- [TRY IT] According to the Node Similarity reference, what is the default value of the upper_degree_cutoff parameter in the stats method?

- [EXTRACT PROVIDED]
※ ※ ※

Object containing metadata from the execution.

Return type:

NodeSimilarityMutateResult

abstract stats(G: GraphV2, top_k: int = 10, bottom_k: int = 10, top_n: int = 0, bottom_n: int = 0, similarity_cutoff: float = 1e-42, degree_cutoff: int = 1, upper_degree_cutoff: int = 2147483647, similarity_metric: str = 'JACCARD', use_components: bool | str = False, relationship_weight_property: str | None = None, relationship_types: list[str] = ['*'], node_labels: list[str] = ['*'], sudo: bool = False, log_progress: bool = True, username: str | None = None, concurrency: int | None = None, job_id: str | None = None) → NodeSimilarityStatsResult¶

Runs the Node Similarity algorithm and returns execution statistics.

Parameters:

G (GraphV2) – Graph object to use
top_k (int) – Number of most similar nodes to return for each node.
bottom_k (int, default=10) – The maximum number of neighbors with the lowest similarity scores to compute per node.
top_n (int, default=0) – The maximum number of neighbors to select globally based on similarity scores.
bottom_n (int, default=0) – The maximum number of neighbors to select globally based on lowest similarity scores.
similarity_cutoff (float) – The threshold for similarity scores.
degree_cutoff (int, default=1) – The minimum degree a node must have to be considered.
upper_degree_cutoff (int, default=2147483647) – The maximum degree a node can have to be considered.
similarity_metric (str, default="JACCARD") – The similarity metric to use for computation.
use_components (bool | str, default=False) – Whether to compute similarity within connected components. Given a string uses the node property stored in the graph
relationship_weight_property (str | None) – Name of the property to be used as weights.
relationship_types (list[str]) – Filter the graph using the given relationship types. Relationships with any of the given types will be included.

※ ※ ※

- [GIVEN MATERIAL]
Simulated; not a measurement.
{"what": "The passage of one Pt atom through monolayer 1H-WSe₂ with a vacancy of one W and three of its Se neighbours (cut from the upper face).", "series": ["Metals through monolayer 1H-WSe₂ with a vacancy of one W and three of its Se neighbours (cut from the upper face) (the metal changes)", "Pt through openings in monolayer 1H-WSe₂ (the opening changes)"], "method": "Plane-wave PAW DFT in our DFT code, with a smooth cutoff about 570 eV, Gaussian smearing of 0.01 eV, a dipole correction and a search for lower electronic states at each minimum and top. Structures, and every value that names no other method, are from r²SCAN+rVV10 on Γ alone, at its own lattice constant. The values of HSE06+rVV10, rev-vdW-DF2, RPBE are single points at those structures, and not their own minima or saddles. HSE06's rVV10 has our DFT code's own fitted damping. RPBE has no dispersion. Each value under energies includes the change that r²SCAN+rVV10 gave on a Γ-centred 3×3 k-mesh. The periodic cell is neutral, with one guest, and the sheet free-standing, with no substrate, metal film or field. Energies are static, with no zero-point or thermal terms, and with collinear spin and no spin–orbit coupling.", "search": "The learned potential PET-MAD-S 1.6 proposed the structures: it dropped the atom on up to ten spots of each face (or of one, where they're alike) and put it at 16 random places in the sheet, all within 2.5 Å of the defect's middle. The minima and tops given here were then relaxed in r²SCAN+rVV10, with every atom free and the cell fixed, the tops by a climbing elastic band. The atom was also dropped into the widest channel in r²SCAN+rVV10 itself. The path is the lowest over all those hops, which may be joined through copies by symmetry. Hops that looked far lower than the highest weren't climbed. No path was tried on which the atom stays behind in place of one of the sheet's, so a lower route may exist.", "lab_check": "The barriers are unchecked, as we found no measured one for a metal's passage through a known opening. Against related measurements, mostly on supported sheets or bulk crystals, r²SCAN+rVV10 missed two of our marks. Taking a top under the free atom's energy plus 0.3 eV as passable, it gave 4 of 5 reported outcomes (3 of them inferred with DFT's help), but not the only one that was blocked, Au at bilayer silica. For K on graphene it gave a binding 46% (0.46 eV) stronger, and a height just over 7% lower, than those on graphite, against marks of 25% and 7%. It met our marks on 6 bond lengths in graphene's holes (1.2% off on average; 4 are EXAFS fits of N-doped carbon powders) and on adatoms' sites and magnetism (5 of 6 right, but not Co's site).", "known_errors": "The search can miss a lower path or minimum. A second one, with other random starts and twice the effort, moved 5 of 58 random cases' barriers by over 0.1 eV: one down by 0.4 eV (53%), and four up by 8 to 14%. Another learned potential led DFT to a barrier over 0.1 eV lower in 2 of 27 (by 4 to 5%), and to such a deeper minimum in 1 of 28 (by 7% of its binding). Cells about twice as large moved 10 barriers by 0.05 eV on average (1.5% of their mean, but 45% of the smallest), and their binding energies by up to 7%, though the cases that depend most on the k-mesh weren't among them. In 4 cases VASP, on the same structures, differed by up to 0.02 eV in the barrier (at most 8%) and up to 0.13 eV in the binding energy (29% of that one).", "definitions": "A minimum counts if the guest has pulled none of the sheet's atoms from its place and lies within 3.3 Å of the defect's axis, or else only where no other was found. A landing is the lowest such one that an atom dropped from that side relaxed into, which can lie within the sheet, or at which the proposed paths stopped at over 2.2 Å from the middle on that side, if the way from there has the same top. A barrier is the path's top over that landing, so it leaves out the energy to get away again afterwards. The binding energy is the free atom's and the empty sheet's, less that of the deepest minimum that counts, which needn't lie on the path. A height is over the sheet's middle plane, as that lies about the atom. The solid metal is fcc Pt.", "empty_sheet": {"cell": "W26Se51", "unstrained_lattice_constant_A": 3.299, "faces_are_alike": false, "widest_straight_channel_radius_to_the_nuclei_A": 1.76, "cell_moment_muB": {"r²SCAN+rVV10": 0.0, "HSE06+rVV10": 0.0, "rev-vdW-DF2": 0.0, "RPBE": 0.0}, "highest_filled_and_lowest_empty_level_from_the_upper_vacuum_eV": {"r²SCAN+rVV10": [-5.17, -4.31], "HSE06+rVV10": [-5.39, -4.2]}, "about": "This is the lowest form that was found from starts near the plain cut. One whose atoms have hopped to other sites could be lower.", "largest_move_as_the_opening_relaxed_A": 2.64, "rebuilt": "Its lowest form that was found, which is used here, has moved one Se from a height of -1.7 to 0.9 Å."}, "free_atom_moment_muB": {"r²SCAN+rVV10": 2.0, "HSE06+rVV10": 2.0, "rev-vdW-DF2": 2.0, "RPBE": 2.0}, "outcome": "From above the atom relaxes as far as it does from below, so no barrier was found on the way in. What holds it back is the depth of its minimum. Another drop stopped further out, at a height of 1.4 Å and 1.3 eV higher in r²SCAN+rVV10, and the hop in from there wasn't climbed. From below, another drop stopped further out, at a height of -1.8 Å and 1.5 eV higher in r²SCAN+rVV10, and the hop in from there wasn't climbed. In r²SCAN+rVV10 the opening holds the atom 4.0 eV more tightly than the perfect sheet does, so getting away costs more than passing.", "energies": {"barrier_from_above_eV": {"r²SCAN+rVV10": 0.0}, "barrier_from_below_eV": {"r²SCAN+rVV10": 0.0}, "binding_energy_eV": {"r²SCAN+rVV10": 6.71, "HSE06+rVV10": 6.48, "rev-vdW-DF2": 6.63, "RPBE": 5.69}, "deepest_minimum_over_the_solid_metal_eV": {"r²SCAN+rVV10": -0.6}, "deepest_minimum_over_an_adatom_on_the_perfect_sheet_eV": {"r²SCAN+rVV10": -4.02, "HSE06+rVV10": -3.9, "rev-vdW-DF2": -3.96, "RPBE": -3.96}}, "agreement": {"binding_energy": "The 4 functionals span 1.02 eV (15% of r²SCAN+rVV10's value), and agree on the sign."}, "landing_from_above": {"height_A": -0.48, "nearest_neighbours_A": {"Se": [2.43, 2.48, 2.48], "W": [2.87, 2.87]}, "guest_hirshfeld_moment_muB": 0.0, "guest_bader_charge_e": -0.39, "largest_move_of_a_sheet_atom_A": 0.81, "cell_moment_muB": {"r²SCAN+rVV10": 0.0, "HSE06+rVV10": 0.0, "rev-vdW-DF2": 0.0, "RPBE": 0.0}, "highest_filled_and_lowest_empty_level_from_the_upper_vacuum_eV": {"r²SCAN+rVV10": [-5.21, -4.81], "HSE06+rVV10": [-5.52, -4.72]}}, "structures": {"about": "Cartesian positions in Å, from r²SCAN+rVV10, of the guest and of 24 of the sheet's atoms about its way.", "cell": [[14.846, 8.572, 0.0], [-14.846, 8.572, 0.0], [0.0, 0.0, 17.0]], "empty": ["W 3.30 0.01 -0.01", "Se 4.90 -0.91 1.67", "Se 4.91 -0.97 -1.68", "Se -3.05 1.76 1.53", "Se -3.29 1.90 -1.81", "Se 1.18 -0.68 0.91", "W -1.62 2.91 -0.21", "Se 0.07 1.68 -1.38", "W 1.68 2.93 -0.11", "Se 3.20 1.92 1.63", "Se 3.30 1.84 -1.72", "Se 1.62 4.75 1.62", "Se 1.69 4.78 -1.76", "W -1.69 -2.92 -0.11", "Se -0.06 -3.73 1.63", "Se 0.05 -3.77 -1.72", "W 1.64 -2.86 -0.01", "Se 3.24 -3.79 1.67", "Se 3.29 -3.77 -1.68", "Se -3.30 -3.78 1.62", "Se -3.30 -3.86 -1.76", "Se -4.87 -0.95 1.58", "W -3.34 -0.05 -0.21", "Se -1.42 -0.90 -1.38"], "landing_from_above": ["Pt 0.35 -0.21 -0.41", "W 3.18 -0.05 0.05", "Se 4.89 -0.91 1.70", "Se 4.84 -0.96 -1.62", "Se -2.99 1.73 1.47", "Se -3.23 1.86 -1.76", "Se 1.46 -0.84 1.66", "W -1.47 2.89 -0.21", "Se 0.08 1.79 -1.84", "W 1.50 2.91 -0.16", "Se 3.12 1.95 1.59", "Se 3.24 1.82 -1.67", "Se 1.58 4.71 1.60", "Se 1.68 4.77 -1.78", "W -1.77 -2.75 -0.16", "Se -0.12 -3.68 1.60", "Se 0.04 -3.71 -1.67", "W 1.63 -2.73 0.05", "Se 3.23 -3.78 1.70", "Se 3.25 -3.71 -1.62", "Se -3.29 -3.72 1.60", "Se -3.29 -3.84 -1.78", "Se -4.82 -0.98 1.58", "W -3.24 -0.17 -0.21", "Se -1.51 -0.96 -1.84"]}, "run_times": ["relaxation with r²SCAN+rVV10 in our DFT code (3 atoms): 8 s on 8 vCPUs (AMD EPYC).", "starting structures, relaxed by the learned potential PET-MAD-S 1.6 (77 atoms): 71 s on 4 vCPUs (AMD EPYC).", "r²SCAN+rVV10 relaxations in our DFT code, with searches for lower electronic states, 31 runs (77 to 78 atoms): 154 to 1,353 s each on 16 vCPUs (AMD EPYC, Intel Xeon).", "a search for resting places and paths, by the learned potential PET-MAD-S 1.6 (78 atoms): 280 s on 8 vCPUs (AMD EPYC).", "a step, with no result as it ran out of memory: 2,080 s on 16 vCPUs (AMD EPYC).", "single points in our DFT code, with searches for lower electronic states, by r²SCAN+rVV10, rev-vdW-DF2, RPBE (78 atoms): 1,753 s on 32 vCPUs (Intel Xeon).", "HSE06+rVV10 single point in our DFT code, started from r²SCAN+rVV10's, with searches for lower electronic states, 4 runs (1 to 78 atoms): 45 to 199 s each on one H200.", "single points in our DFT code, with searches for lower electronic states, by r²SCAN+rVV10, rev-vdW-DF2, RPBE, 3 runs (1 to 78 atoms): 229 to 2,660 s each on 16 vCPUs (AMD EPYC).", "r²SCAN+rVV10 relaxation of the solid metal in our DFT code (1 atoms): 10 s on 8 vCPUs (AMD EPYC)."]}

※ ※ ※

- [RESPONSE TO THIS EXERCISE] The default value is 2147483647.